# Prompt:
Locate every line in the records below that holds the word "undecided" and return each one.

# Input data:
== Segment start ==

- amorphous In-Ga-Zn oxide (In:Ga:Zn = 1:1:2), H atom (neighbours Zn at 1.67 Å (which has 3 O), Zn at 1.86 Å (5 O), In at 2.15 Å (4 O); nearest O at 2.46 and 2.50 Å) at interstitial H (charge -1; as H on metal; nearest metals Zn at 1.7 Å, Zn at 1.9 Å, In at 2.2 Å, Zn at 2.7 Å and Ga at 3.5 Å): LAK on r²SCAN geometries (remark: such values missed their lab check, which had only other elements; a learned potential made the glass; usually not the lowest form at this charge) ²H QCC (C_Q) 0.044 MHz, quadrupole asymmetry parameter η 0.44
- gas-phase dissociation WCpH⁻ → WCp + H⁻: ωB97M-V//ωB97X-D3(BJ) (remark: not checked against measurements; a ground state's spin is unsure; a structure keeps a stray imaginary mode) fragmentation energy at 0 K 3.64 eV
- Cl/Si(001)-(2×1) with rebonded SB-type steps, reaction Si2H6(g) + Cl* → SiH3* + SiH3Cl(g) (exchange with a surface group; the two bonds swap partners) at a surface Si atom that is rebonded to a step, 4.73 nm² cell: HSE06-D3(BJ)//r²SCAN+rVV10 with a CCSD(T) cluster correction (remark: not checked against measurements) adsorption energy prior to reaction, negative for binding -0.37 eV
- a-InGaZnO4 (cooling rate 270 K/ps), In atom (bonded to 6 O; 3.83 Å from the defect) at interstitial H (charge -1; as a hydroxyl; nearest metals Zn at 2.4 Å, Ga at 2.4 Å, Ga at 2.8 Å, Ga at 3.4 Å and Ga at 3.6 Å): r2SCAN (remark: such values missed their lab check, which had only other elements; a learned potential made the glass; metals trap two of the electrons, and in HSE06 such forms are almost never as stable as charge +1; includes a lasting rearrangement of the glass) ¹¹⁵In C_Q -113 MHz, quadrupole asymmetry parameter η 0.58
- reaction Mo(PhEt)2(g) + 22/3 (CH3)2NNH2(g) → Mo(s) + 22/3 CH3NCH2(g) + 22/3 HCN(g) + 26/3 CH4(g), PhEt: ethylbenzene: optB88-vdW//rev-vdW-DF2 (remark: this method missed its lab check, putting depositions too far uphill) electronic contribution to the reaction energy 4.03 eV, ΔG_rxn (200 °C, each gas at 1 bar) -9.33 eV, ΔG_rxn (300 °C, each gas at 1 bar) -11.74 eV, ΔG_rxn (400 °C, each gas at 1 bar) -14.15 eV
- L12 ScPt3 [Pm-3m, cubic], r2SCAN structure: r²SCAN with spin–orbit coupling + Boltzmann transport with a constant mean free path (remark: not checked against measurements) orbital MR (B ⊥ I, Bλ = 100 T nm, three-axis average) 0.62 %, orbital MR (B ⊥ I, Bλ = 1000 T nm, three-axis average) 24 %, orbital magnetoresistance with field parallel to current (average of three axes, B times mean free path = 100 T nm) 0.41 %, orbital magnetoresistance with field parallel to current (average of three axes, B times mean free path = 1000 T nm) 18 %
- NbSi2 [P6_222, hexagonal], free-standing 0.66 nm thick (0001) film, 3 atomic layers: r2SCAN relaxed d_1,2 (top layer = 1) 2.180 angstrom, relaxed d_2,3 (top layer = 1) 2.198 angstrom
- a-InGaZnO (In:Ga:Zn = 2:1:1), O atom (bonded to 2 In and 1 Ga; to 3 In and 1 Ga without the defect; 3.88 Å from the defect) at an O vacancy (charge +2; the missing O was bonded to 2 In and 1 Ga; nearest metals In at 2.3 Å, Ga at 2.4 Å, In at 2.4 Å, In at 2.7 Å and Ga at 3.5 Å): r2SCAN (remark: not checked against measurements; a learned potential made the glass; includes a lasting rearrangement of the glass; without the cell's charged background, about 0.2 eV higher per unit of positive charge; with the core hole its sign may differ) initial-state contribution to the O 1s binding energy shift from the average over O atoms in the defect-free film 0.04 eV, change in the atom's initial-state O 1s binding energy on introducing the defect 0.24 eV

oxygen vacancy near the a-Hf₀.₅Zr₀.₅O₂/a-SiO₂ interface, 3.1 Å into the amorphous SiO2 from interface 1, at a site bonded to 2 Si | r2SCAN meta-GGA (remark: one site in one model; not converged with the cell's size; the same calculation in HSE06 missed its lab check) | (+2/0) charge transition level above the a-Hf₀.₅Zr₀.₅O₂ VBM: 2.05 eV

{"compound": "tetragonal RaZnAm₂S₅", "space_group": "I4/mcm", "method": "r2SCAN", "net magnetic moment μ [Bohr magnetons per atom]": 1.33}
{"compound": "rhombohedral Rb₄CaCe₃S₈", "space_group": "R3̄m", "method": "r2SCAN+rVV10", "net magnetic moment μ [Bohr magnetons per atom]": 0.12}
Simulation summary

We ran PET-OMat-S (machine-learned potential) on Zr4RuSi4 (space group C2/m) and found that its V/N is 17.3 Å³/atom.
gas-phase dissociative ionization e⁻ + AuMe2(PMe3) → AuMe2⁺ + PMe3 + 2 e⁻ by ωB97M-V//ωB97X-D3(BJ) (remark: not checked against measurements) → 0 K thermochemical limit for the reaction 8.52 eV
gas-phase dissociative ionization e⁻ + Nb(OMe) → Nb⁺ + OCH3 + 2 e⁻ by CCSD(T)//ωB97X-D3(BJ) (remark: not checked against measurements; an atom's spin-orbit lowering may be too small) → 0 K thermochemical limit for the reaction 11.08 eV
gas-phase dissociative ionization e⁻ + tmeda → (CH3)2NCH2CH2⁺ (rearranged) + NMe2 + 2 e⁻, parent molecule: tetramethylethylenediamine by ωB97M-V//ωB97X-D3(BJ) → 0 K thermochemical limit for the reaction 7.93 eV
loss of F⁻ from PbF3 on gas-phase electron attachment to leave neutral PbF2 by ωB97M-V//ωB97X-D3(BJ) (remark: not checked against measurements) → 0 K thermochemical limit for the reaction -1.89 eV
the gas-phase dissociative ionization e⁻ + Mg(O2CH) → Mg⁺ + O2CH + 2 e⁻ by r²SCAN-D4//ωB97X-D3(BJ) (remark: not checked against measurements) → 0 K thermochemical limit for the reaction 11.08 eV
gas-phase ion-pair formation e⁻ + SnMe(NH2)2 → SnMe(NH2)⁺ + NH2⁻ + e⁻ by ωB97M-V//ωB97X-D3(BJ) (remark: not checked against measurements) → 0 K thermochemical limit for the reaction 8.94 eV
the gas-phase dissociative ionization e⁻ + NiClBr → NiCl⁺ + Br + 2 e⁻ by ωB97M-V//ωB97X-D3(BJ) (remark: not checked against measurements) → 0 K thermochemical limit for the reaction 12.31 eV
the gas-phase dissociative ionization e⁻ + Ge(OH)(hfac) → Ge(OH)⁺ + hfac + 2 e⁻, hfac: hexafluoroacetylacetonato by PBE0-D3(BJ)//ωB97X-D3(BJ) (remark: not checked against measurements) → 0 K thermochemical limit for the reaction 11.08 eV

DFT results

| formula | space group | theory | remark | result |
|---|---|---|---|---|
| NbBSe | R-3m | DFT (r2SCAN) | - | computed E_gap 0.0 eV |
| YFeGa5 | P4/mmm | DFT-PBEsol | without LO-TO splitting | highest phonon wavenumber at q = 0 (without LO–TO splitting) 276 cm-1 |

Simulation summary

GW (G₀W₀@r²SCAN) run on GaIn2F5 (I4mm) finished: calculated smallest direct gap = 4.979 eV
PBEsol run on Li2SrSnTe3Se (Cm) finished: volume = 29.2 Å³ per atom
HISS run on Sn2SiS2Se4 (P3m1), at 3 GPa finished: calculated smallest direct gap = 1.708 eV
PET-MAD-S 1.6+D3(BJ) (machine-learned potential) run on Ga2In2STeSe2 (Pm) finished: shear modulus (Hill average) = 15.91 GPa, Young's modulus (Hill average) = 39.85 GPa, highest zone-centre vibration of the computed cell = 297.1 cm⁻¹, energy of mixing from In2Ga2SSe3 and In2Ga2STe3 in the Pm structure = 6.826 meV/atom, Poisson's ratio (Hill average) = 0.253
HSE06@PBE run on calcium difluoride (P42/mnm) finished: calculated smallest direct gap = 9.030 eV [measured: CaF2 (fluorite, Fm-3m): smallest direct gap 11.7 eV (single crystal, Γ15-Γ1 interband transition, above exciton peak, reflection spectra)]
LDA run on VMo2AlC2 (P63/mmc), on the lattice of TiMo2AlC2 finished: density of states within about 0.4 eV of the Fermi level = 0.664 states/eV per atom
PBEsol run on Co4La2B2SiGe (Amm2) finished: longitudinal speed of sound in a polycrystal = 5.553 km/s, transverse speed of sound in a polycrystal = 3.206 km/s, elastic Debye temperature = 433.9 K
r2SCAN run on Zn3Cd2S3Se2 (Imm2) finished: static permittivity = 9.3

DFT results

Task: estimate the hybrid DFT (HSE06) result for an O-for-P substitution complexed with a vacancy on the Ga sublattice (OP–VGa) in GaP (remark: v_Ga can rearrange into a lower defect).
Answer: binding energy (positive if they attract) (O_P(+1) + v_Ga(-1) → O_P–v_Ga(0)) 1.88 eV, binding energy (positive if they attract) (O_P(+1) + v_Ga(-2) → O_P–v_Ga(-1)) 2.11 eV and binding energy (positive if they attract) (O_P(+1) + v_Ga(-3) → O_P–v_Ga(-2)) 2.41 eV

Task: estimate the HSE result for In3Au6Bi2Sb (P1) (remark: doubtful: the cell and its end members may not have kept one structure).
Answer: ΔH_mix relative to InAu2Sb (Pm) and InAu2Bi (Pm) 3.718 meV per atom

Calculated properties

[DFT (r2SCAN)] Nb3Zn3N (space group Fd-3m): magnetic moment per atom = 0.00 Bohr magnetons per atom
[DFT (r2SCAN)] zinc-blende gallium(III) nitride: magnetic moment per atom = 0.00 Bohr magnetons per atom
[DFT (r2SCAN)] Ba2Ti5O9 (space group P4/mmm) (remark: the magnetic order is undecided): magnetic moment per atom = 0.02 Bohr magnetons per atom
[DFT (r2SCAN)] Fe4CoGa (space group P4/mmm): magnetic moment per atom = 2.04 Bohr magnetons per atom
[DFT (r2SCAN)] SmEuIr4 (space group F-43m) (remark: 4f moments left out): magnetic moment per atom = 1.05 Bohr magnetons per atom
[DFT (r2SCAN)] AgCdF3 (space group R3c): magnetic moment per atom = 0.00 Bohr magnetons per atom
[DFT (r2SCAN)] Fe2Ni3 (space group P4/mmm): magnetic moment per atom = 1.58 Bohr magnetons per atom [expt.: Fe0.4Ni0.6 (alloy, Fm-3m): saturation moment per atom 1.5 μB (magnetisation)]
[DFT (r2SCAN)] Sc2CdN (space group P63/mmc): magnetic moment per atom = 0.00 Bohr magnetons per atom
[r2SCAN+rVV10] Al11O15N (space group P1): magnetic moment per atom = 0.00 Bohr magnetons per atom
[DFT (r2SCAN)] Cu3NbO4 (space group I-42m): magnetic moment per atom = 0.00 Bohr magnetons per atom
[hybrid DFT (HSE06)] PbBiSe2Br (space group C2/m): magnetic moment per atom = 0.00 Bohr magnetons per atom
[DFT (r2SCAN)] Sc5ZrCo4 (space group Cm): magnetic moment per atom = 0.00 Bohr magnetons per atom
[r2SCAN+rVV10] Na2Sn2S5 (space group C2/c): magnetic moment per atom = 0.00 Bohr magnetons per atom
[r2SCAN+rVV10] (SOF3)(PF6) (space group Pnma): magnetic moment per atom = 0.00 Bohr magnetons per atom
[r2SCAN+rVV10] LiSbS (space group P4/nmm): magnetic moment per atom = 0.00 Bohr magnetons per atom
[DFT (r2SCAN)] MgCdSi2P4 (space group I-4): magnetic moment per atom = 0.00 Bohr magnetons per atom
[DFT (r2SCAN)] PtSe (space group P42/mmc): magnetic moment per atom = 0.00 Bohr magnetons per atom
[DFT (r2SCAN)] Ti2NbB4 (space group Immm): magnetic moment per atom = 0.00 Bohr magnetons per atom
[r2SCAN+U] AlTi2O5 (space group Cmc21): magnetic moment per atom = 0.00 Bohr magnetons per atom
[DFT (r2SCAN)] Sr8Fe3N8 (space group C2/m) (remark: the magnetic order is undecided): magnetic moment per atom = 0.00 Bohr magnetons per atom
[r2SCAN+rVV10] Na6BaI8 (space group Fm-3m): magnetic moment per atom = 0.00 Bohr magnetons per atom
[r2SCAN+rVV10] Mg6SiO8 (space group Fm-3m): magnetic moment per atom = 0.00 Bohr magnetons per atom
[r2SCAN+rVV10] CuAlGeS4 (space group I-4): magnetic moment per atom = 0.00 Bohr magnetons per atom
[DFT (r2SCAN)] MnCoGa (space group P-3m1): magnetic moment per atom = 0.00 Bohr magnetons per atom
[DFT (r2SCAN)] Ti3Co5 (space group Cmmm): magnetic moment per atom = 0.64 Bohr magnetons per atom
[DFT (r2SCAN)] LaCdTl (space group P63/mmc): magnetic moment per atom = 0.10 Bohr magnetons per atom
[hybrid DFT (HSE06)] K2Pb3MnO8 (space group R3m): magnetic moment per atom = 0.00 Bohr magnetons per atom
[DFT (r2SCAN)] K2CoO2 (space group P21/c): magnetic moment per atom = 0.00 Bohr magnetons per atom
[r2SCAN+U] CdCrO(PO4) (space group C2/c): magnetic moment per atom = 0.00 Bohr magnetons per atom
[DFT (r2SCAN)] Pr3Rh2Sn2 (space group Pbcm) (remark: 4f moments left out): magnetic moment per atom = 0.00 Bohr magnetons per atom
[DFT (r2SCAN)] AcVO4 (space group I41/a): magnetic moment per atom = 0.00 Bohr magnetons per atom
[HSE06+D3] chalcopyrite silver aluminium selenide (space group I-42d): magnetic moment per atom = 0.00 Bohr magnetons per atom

== Segment end ==

# Solution to the problem:
[DFT (r2SCAN)] Ba2Ti5O9 (space group P4/mmm) (remark: the magnetic order is undecided): magnetic moment per atom = 0.02 Bohr magnetons per atom
[DFT (r2SCAN)] Sr8Fe3N8 (space group C2/m) (remark: the magnetic order is undecided): magnetic moment per atom = 0.00 Bohr magnetons per atom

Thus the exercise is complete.